2. Check out the area and the living situation. You should plan to live close to campus your first semester so that you can fully immerse yourself in campus life. Ask the grad students questions about the area, the cost of living, how public transportation works and where the affordable housing is.

 

3. Be able to sum up your interest in the field in a single sentence (believe me, you'll end up repeating yourself a lot).

 

4. Look for active participation, attentiveness (if it's a lecture) and enthusiasm in classes. No-one wants to go to a program where there are bored looking students.

 

5. Try to meet as many faculty members as possible to get a feel for the program, even if they're not in your area of study.

 

 

Here are some sample questions I've compiled:

 

What is the time to degree?

Do I get summer support?

Do I get health insurance?

What is working with X person like?

How many students does X professor have / how many dissertations are they directing? (to get a sense of workload).
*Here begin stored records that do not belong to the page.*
| crystal | symmetry | system | theory | ionization energy [eV] |
|---|---|---|---|---|
| (110) BiGaPd2Ti2 surface | I-42d, #122 | film thickness 8.6 Å | TASK | 3.70 |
At the r²SCAN level, a (100)-oriented cubic FeNiSb<sub>6</sub> surface [Pn-3] (spin polarization neglected) shows a surface energy per unit area of 0.8 J/m^2.
According to r2SCAN+rVV10, a (320)-oriented orthorhombic MgBeSe<sub>2</sub> surface [Pna2<sub>1</sub>] has a surface energy per unit area of 0.6 J/m^2.
According to r²SCAN, a (111)-oriented tetragonal MgCoGa<sub>2</sub> surface [I4/mmm] (remark: perhaps lowered by a distortion) has a surface energy per unit area of 0.6 J/m^2.
According to r2SCAN+rVV10, a (10-10)-oriented trigonal Cu<sub>3</sub>VTe<sub>4</sub> surface [P3m1] has a surface energy per unit area of 0.3 J/m^2.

Simulation summary

* GaNb4S8 in F-43m, (111) surface, ending in Ga over S: DFT (r2SCAN) work function 5.4 eV
* Mn-V-Al compound Mn2VAl in Fm-3m, no. 225, (111) surface, a half layer of Mn termination above V: DFT (r2SCAN) work function 3.9 eV
* BiSc6S3 (bismuth scandium sulfide) in P21/m, no. 11, (100) surface, Bi termination above Sc: DFT (r2SCAN) work function 3.4 eV
* Mo2CrB2 in P4/mbm, (100) surface, ending in half a plane of Cr over B: DFT (r2SCAN) work function 4.3 eV
* Y-Pt-In compound YPt2In in P63/mmc, no. 194, (0001) surface, a half layer of Pt termination above Y: DFT (r2SCAN) work function 3.6 eV
* Mn-Pd compound Mn3Pd7 in C2/m, no. 12, (010) surface, Mn3Pd7 termination above Mn3Pd7: DFT (r2SCAN) work function 4.6 eV
* Eu-Au-In compound EuAuIn4 in Cmcm, no. 63, (001) surface, In termination above EuAuIn: DFT (r2SCAN) work function 3.9 eV
* Sc-Rh-Cu-Ga compound Sc2RhCuGa4 in Amm2, no. 38, (001) surface, Sc termination above 2 Ga and Rh: DFT (r2SCAN) work function 3.5 eV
Computed values

sodium orthostannate (I-4, #82)
functional: the learned potential PET-MAD
E(lowest other structure found) − E(crystal) with both relaxed by an MLIP alone: -72 meV atom⁻¹

CaPtO3 (Cmcm, #63)
functional: the learned potential PET-MAD
E(lowest other structure found) − E(crystal) with both relaxed by an MLIP alone: 94 meV atom⁻¹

Will I get conference funding?

Will I get private research funding?

What is the teaching load like?

Are there any fellowship opportunities?

How many classes do students take each semester?
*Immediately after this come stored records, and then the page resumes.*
First-principles data

[r²SCAN] Ba-Sr-Au-Sn compound BaSrAu2Sn in Cm: energy of formation = -0.80 eV per atom
[HSE] Fe-Pb compound Fe7Pb in I4/mmm (remark: doubtful: it includes the strain energy of another functional's geometry): energy of formation = 0.15 eV per atom
[GGA-PBEsol] PtRh3Al in Imm2: energy of formation = -0.38 eV per atom
[GGA-PBEsol] Ca3MgO12 in C2: energy of formation = -1.45 eV per atom
[DFT-LDA] Na3AsS4 in I-43m: energy of formation = -0.86 eV per atom
[MACE-MPA-0 (machine-learned potential)] chromium titanium zirconium nitride (Cr2TiZr2N5) in R3m: energy of formation = -1.17 eV per atom
[rVV10] C6H18N8O6Te2 in P-1: energy of formation = -0.47 eV per atom
[GGA-PBEsol] La-Pt-Al compound LaPtAl2 in Cmcm: energy of formation = -0.90 eV per atom
[GGA-PBEsol] Nb-Pt-Cu compound NbPtCu4 in F-43m: energy of formation = -0.17 eV per atom
[r²SCAN] Ag2InSbSe4 in Aem2: energy of formation = -0.31 eV per atom
[r²SCAN] Ti3Cu5 in Cmmm (remark: doubtful: it includes the strain energy of another functional's geometry): energy of formation = 0.00 eV per atom
[PET-OMAD-S (machine-learned potential)] sodium zinc aluminum selenide (NaZn2AlSe4) in Ama2: energy of formation = -0.73 eV per atom
[r²SCAN+rVV10] platinum molybdenum telluride (PtMoTe4) in C2/m: energy of formation = -0.17 eV per atom
[r²SCAN] WTi2Se6 in P-31m: energy of formation = -0.84 eV per atom
[r²SCAN-L] Yb-Cu compound YbCu2 in Fd-3m: energy of formation = -0.26 eV per atom
[GGA-PBEsol] MgZn5STe3Se2 in Pm: energy of formation = -0.60 eV per atom
[r²SCAN+SOC] Pd3Sb2S8 in P-3m1 (remark: doubtful: it includes the strain energy of another functional's geometry): energy of formation = -0.23 eV per atom
[GGA-PBEsol] Li2InGaSe2Te2 in Aem2: energy of formation = -0.67 eV per atom
[OFR2] Cu5NiSn2 in R3m (remark: doubtful: it includes the strain energy of another functional's geometry): energy of formation = 0.03 eV per atom
[BEEF-vdW] Nd-Zn-Al compound NdZnAl in P-62m (remark: doubtful: it includes the strain energy of another functional's geometry): energy of formation = -0.34 eV per atom
[AM05] H6NiO3F3 in R3m (remark: doubtful: it includes the strain energy of another functional's geometry): energy of formation = -1.22 eV per atom
[HSE] rubidium cobalt hydride (Rb3CoH6) in Fm-3m: energy of formation = -0.24 eV per atom
[RPA@r²SCAN] ordered Hf0.5Zr0.5SiAs in P4mm: energy of formation = -0.73 eV per atom
[PET-OMat-S (machine-learned potential)] V5Ru4Pt in P4/mmm: energy of formation = -0.21 eV per atom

Are summer classes covered by tuition remission?

Are there paper writing workshops, conference workshops and themed working groups in my area of study?

How does the school handle professionalization and job placement once I'm on the market?

How easy is it to access other libraries and archives?

How are the language requirements fulfilled (and will I have support for fulfilling them)?

Will I be able to take classes at other schools or in other departments?

What is the departmental average for job placement in tenure track jobs within three years of graduation? (make sure they give you recent numbers).

 

Hope this helps!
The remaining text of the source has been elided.